In the sprit of Is there anything in Freudian psychoanalytic theory that is scientifically sound? I want to ask the same question about the works of Carl Jung, because I know even less about them. Wikipedia has a short paragraph about his legacy, which is mostly about how cited he was (and that does not, alas, entail much how correct his ideas ultimately were), which mentions MBTI as a concrete offshoot of Jung's ideas. I know MBTI was mostly superseded as personality theory. In an blog discussing the latter matter, John A. Johnson (prof of psychology at Penn State) says of the wider Jungian works
Jung's scientifically dubious ideas about archetypes, alchemy, synchronicity, the collective unconscious, the paranormal, and so forth are irrelevant to his theory of psychological types. Jung's theory of types gave us the concepts of introversion and extraversion, which modern, scientific personality psychologists are perfectly happy to use today.

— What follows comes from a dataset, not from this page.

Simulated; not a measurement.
{"formula": "Pt2Au2Zn3", "space_group": "C2/m", "property": "relaxed structure and formation energy", "method": {"name": "r²SCAN", "program": "our DFT code", "known_error": "On alloys and other crystals with few anions or none in our tests, it missed measured formation enthalpies by 0.05 eV per atom and volumes by 1.5% on average. Its competing phases and elements may have used any of our builds. Put on one zero, their energies agreed within 0.13 meV per atom in nine of ten, but about one magnetic run in fifty ended in another state."}, "notes": ["A learned potential took the relaxation's first steps, and DFT finished it. No distortion of lower symmetry was looked for, except any that an order of spins or orbitals brings, so the crystal may be unstable against one.", "The values with spin–orbit coupling rest on a further run, with no atom moved. All the others leave it out. In our tests on six compounds, our DFT code and VASP differed by 0.01 eV per atom on average in the coupling's effect on the formation energy.", "The hull is built from a list of measured and predicted phases of these elements, in the same method. Most of those were relaxed by a learned potential and then loosely by DFT, which in a few left the potential's cell as it was.", "In our tests the cohesive energies of 22 transition metals missed by 0.4 eV per atom on average, and a compound carries its elements' errors in proportion.", "The states at the Fermi level are averaged over about 0.1 eV.", "A label such as Zn1 counts that element's sites, in the structure's order.", "The formation energy is relative to fcc Pt, fcc Au and hcp Zn.", "Our list of phases has no other structure of this formula, so none was compared."], "structure": {"cell": {"a": 8.108, "b": 4.098, "c": 7.564, "beta": 116.27}, "sites": [["Pt", "4i", 0.2153, 0, 0.3694], ["Au", "4i", 0.2526, 0, 0.8656], ["Zn", "2a", 0, 0, 0], ["Zn", "4i", 0.494, 0, 0.2962]], "relaxed_in": "r²SCAN", "before_relaxation": {"source": "a calculated one from the Alexandria database", "space_group": "C2/m", "cell": {"a": 8.202, "b": 4.162, "c": 7.617, "beta": 116.38}, "sites": [["Pt", "4i", 0.2138, 0, 0.3705], ["Au", "4i", 0.2527, 0, 0.8645], ["Zn", "2a", 0, 0, 0], ["Zn", "4i", 0.4921, 0, 0.2953]]}}, "values": {"formation_energy_eV_per_atom": -0.338, "energy_above_hull_meV_per_atom": 99, "cohesive_energy_eV_per_atom": 3.57, "band_gap_eV": 0.0, "states_at_fermi_level_per_eV_per_atom": 0.25, "unenhanced_sommerfeld_coefficient_mJ_per_K2_per_mol_of_atoms": 0.58, "density_g_per_cm3": 14.44, "volume_Å3_per_atom": 16.1, "magnetic_order": "none", "formation_energy_with_spin_orbit_eV_per_atom": -0.325, "band_gap_with_spin_orbit_eV": 0.0, "states_at_fermi_level_with_spin_orbit_per_eV_per_atom": 0.26, "dimensions_of_bonding": 3, "is_polar": false, "nearest_neighbours_Å": {"Pt–Zn": 2.55, "Au–Zn": 2.66}, "neighbours": {"Pt": "5 Zn at 2.55 to 2.62 Å, 2 Pt at 2.73 Å and 2 Au at 2.80 Å", "Au": "7 Zn at 2.66 to 2.97 Å, 2 Pt at 2.80 Å and 2 Au at 2.90 Å", "Zn1": "2 Pt at 2.56 Å, 6 Au (2 at 2.66 and 4 at 2.73 Å) and 4 Zn at 3.05 Å [cuboctahedron]", "Zn2": "4 Pt (1 at 2.55, 1 at 2.58 and 2 at 2.62 Å), 4 Au (2 at 2.74, 1 at 2.82 and 1 at 2.97 Å) and 3 Zn (1 at 3.04 and 2 at 3.05 Å)"}, "lowest_mixture_of_other_formulas": [{"formula": "PtZn", "space_group": "P4/mmm", "share_of_atoms": 0.571, "formation_energy_eV_per_atom": -0.632, "structure_is_from": "the Materials Project"}, {"formula": "Au5Zn3", "space_group": "Ibam", "share_of_atoms": 0.286, "formation_energy_eV_per_atom": -0.192, "structure_is_from": "the Materials Project"}, {"formula": "Au3Zn", "space_group": "Cmce", "share_of_atoms": 0.143, "formation_energy_eV_per_atom": -0.149, "structure_is_from": "the Materials Project"}], "energy_above_that_mixture_meV_per_atom": 99}, "notes_on_the_results": {"notes": ["No lower state came from starting with parallel spins."]}, "run_times": {"relaxation_and_ground_state": ["The learned potential PET-MAD, first guess at the structure, which DFT may not use (7 atoms): 11 s on 4 vCPUs (AMD EPYC).", "Our DFT code, r²SCAN single point, 5 runs (7 atoms): from 13 s (288 k-points, light settings) to 32 s (720 k-points) on 4 vCPUs (Intel Xeon), summing to 1.8 min.", "Our DFT code, r²SCAN relaxation, 2 runs (7 atoms, 6 steps): 16 s (720 k-points) and 18 s (375 k-points) on 16 vCPUs.", "Our DFT code, r²SCAN single point with band energies (7 atoms, 400 k-points, bands at 505 k-points): 14 s on 16 vCPUs (Intel Xeon).", "Our DFT code, r²SCAN single point with density of states (7 atoms, 196 k-points, 1,568-point k-mesh for the density of states): 18 s on 16 vCPUs (Intel Xeon).", "Our DFT code, r²SCAN+SOC single point with density of states (7 atoms, 196 k-points, 1,568-point k-mesh for the density of states): 26 s on 16 vCPUs (AMD EPYC).", "Together these used 32 vCPU-minutes."]}}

Does this mostly summarize Jung's legacy? I know there have been entire books on his works like The Handbook of Jungian Psychology, but I don't want to read all that to come to a conclusion. Also it seems that book has a single review in the Journal of Analytical Psychology, which looks like an in-house thing; nevertheless the review (by psychoanalyst Joseph Reppen) says:
Although psychology is one of the most popular American majors, Freud, Jung, and depth psychology are rarely present or are marginalized in introductory psychology texts. As one colleague remarked to me, if Freud gets a page, Jung gets a paragraph. And that paragraph probably includes a short comment about extrovert-introvert–case closed.
Which kinda mirrors what Johnson wrote, but with a bitter tone. The rest of the review is book-oriented, but Reppen seems to me to fail to make a clear case what else is important, legacy-wise in Jung's work. So, are there other reasonably concise takes on Jung's scientific legacy? And do they agree or disagree with Johnson's take on that?